[pve-devel] [PATCH qemu-server] memory: hugepages: map numa node IDs to host and guest correctly

Alexandre DERUMIER aderumier at odiso.com
Fri Aug 19 16:26:25 CEST 2016


Hi Wolfgang,

I have tested your patch, and It's working fine for me !

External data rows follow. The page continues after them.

Surrogate-model predictions

trigonal CaMg₂Bi₂(0001)/rhombohedral UO₂F₂(0001) stack / ML-estimated r²SCAN+rVV10 / work of separation (WoS): 0.78 J/m²
P-31m SrSb2O6(10-11) on R-3m KErS2(0001) / ML-estimated r²SCAN+rVV10 / work of separation (WoS): 0.44 J/m²
cubic AuZn(110)/tetragonal Hf₂Si(001) stack / ML-estimated r²SCAN+rVV10 / work of separation (WoS): 3.82 J/m²
orthorhombic Sc₂S₃(001)/rhombohedral NdAlO₃(101̄4) stack / ML-estimated r²SCAN+rVV10 / work of separation (WoS): 1.07 J/m²
Cmcm TaB(001) on Fm-3m NbN(100) / ML-estimated r²SCAN+rVV10 / work of separation (WoS): 3.78 J/m²
trigonal Ta₂C(0001)/hexagonal ZnO(0001)A stack / ML-estimated r²SCAN+rVV10 (remark: this method failed a lab check: work of separation) / work of separation (WoS): 4.28 J/m²
R-3m BaTiF6(10-10) on Fm-3m PbTe(100) / ML-estimated r²SCAN+rVV10 / work of separation (WoS): 0.19 J/m²
tetragonal CsAgO(110)/rhombohedral CuAlO₂(011̄2) stack / ML-estimated r²SCAN+rVV10 / work of separation (WoS): 0.46 J/m²
hexagonal ZrB₂(101̄1)/cubic NbN(100) stack / ML-estimated r²SCAN+rVV10 / work of separation (WoS): 2.66 J/m²
trigonal Co₂AlSi₂(0001)/cubic Mg₂Ge(111) stack / ML-estimated r²SCAN+rVV10 (remark: this method failed a lab check: work of separation) / work of separation (WoS): 1.36 J/m²
cubic ScB₁₂(110)/cubic TiTc(110) stack / ML-estimated r²SCAN+rVV10 / work of separation (WoS): 5.44 J/m²
tetragonal Mo₅Ge₃(101)/orthorhombic CrB₄(001) stack / ML-estimated r²SCAN+rVV10 / work of separation (WoS): 3.98 J/m²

I think we can apply the 3 patches to master.

Thanks.

Alexandre
----- Mail original -----
De: "aderumier" <aderumier at odiso.com>
À: "Wolfgang Bumiller" <w.bumiller at proxmox.com>
Cc: "pve-devel" <pve-devel at pve.proxmox.com>
Envoyé: Mardi 16 Août 2016 08:01:45
Objet: Re: [pve-devel] [PATCH qemu-server] memory: hugepages: map numa node IDs to host and guest correctly

Hi Wolfgang, sorry to be late, I was offline last week (some more holidays) 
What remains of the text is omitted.